The Teachers' Association of Anne Arundel County, which opposes the bill on the grounds that it would remove the board's independence from partisan politics, has mailed a flurry of postcards to legislators. They summarize Mr. Gary's education policy as "stack 'em deep, teach 'em cheap."

A victory in the county delegation would be Mr. Gary's second this session on education. The delegation unanimously approved measure requiring the Board of Education to submit semiannual financial reports, which observers say indicates the clout that Mr. Gary, a former delegate from Millersville, has with local legislators.

"I think it's a power grab," said Del. Joan Cadden, a Brooklyn Park Democrat. "What more does he need? He already has the power of the budget."
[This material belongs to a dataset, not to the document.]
First-principles data

According to HSE06@PBE, the (010) face of Ge₂SiN₄ (P2₁/m, No. 11) (6.0 Å thick) has a conduction band minimum below the vacuum level of 4.5 eV. According to revPBE+D3(BJ), silicon-site germanium in LaCu₂Si₂ (I4/mmm, No. 139) (sublattice concentration 1/10) has a mean density of states in a window of roughly ±0.4 eV centred on EF of 0.260 states/eV per atom. According to r²SCAN, Ge substituting for Al (site 4 of 4) in InAl2Sb3 (P1) (1 in 8) has a substitution energy of 1.3 eV. At the GGA-PBE level, a nanosheet of TiSTe (P3m1, No. 156) (2 monolayers) shows a mean density of states in a window of roughly ±0.2 eV centred on EF of 0.417 states/eV per atom. At the PBE+D3(BJ) level, a nanosheet of MnCo₂O₆ (C2/m, No. 12) (1 layer thick) shows an energy of cleavage of 0.3 J/m^2. At the GGA-PBEsol level, a neutral selenium-on-sulfur antisite (site 1 of 2) in Cu₂In₂S₃Se (C2, No. 5) (calculated in a cell of 32 atoms) shows a mean outward relaxation of the nearest neighbours around the defect of 0.105 angstrom and a maximum host-atom displacement of 0.164 angstrom. According to PBEsol+D3(BJ), orthorhombic AgF₂ has a mean density of states in a window of roughly ±0.4 eV centred on EF of 0.535 states/eV per atom. At the MACE-MPA-0 (machine-learned potential) level, arsenic-site tin in In₄AlGaP₄As₂ (P2, No. 3) (sublattice concentration 1/4) shows a substitution energy of 1.1 eV.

Meanwhile, Del. Phillip D. Bissett is lining up support within the House delegation, particularly among young Republicans, who prefer a version that grants the County Council final say on appointments. The GOP has a one-vote advantage on the delegation.

"I'm confident we're going to do something about Anne Arundel's school board problem," the Edgewater Republican said.

The problem, some board members and parent groups say, lies with Mr. Gary's agenda to consolidate power in his office. The executive, facing stagnant property tax revenues, limited borrowing ability and a voter-approved tax cap, has said that hard times demand stern action.

Privately, Mr. Gary has complimented board members for their long hours. But publicly he has cast them as demanding spendthrifts.

Critics say the appointment bill would render the panel toothless, turning it into a political arm of the county executive. They point to troubled Baltimore schools as the legacy of a mayor-appointed board.

In the past few weeks, though, Baltimore Mayor Kurt L. Schmoke has made overtures to teachers and parents. He has proposed giving parents greater say in where their children attend school and announced his intention to appoint the president of the Baltimore Teachers Union, Irene B. Dandridge, to the school board.

The mayor has been commended for those actions, considered signs that Mr. Schmoke is sharing the power. But Mr. Gary's critics say he seems headed in the opposite direction.

Mr. Gary has said he will not tinker with education policy, but will look to cut costs where possible. But he could extend his reach, critics say, which frightens some board members, parents and teachers.

"If the county executive wants an education department under him, like the Department of Public Works, he should just say it," said Carolyn M. Roeding, the state PTA's vice president for legislative affairs.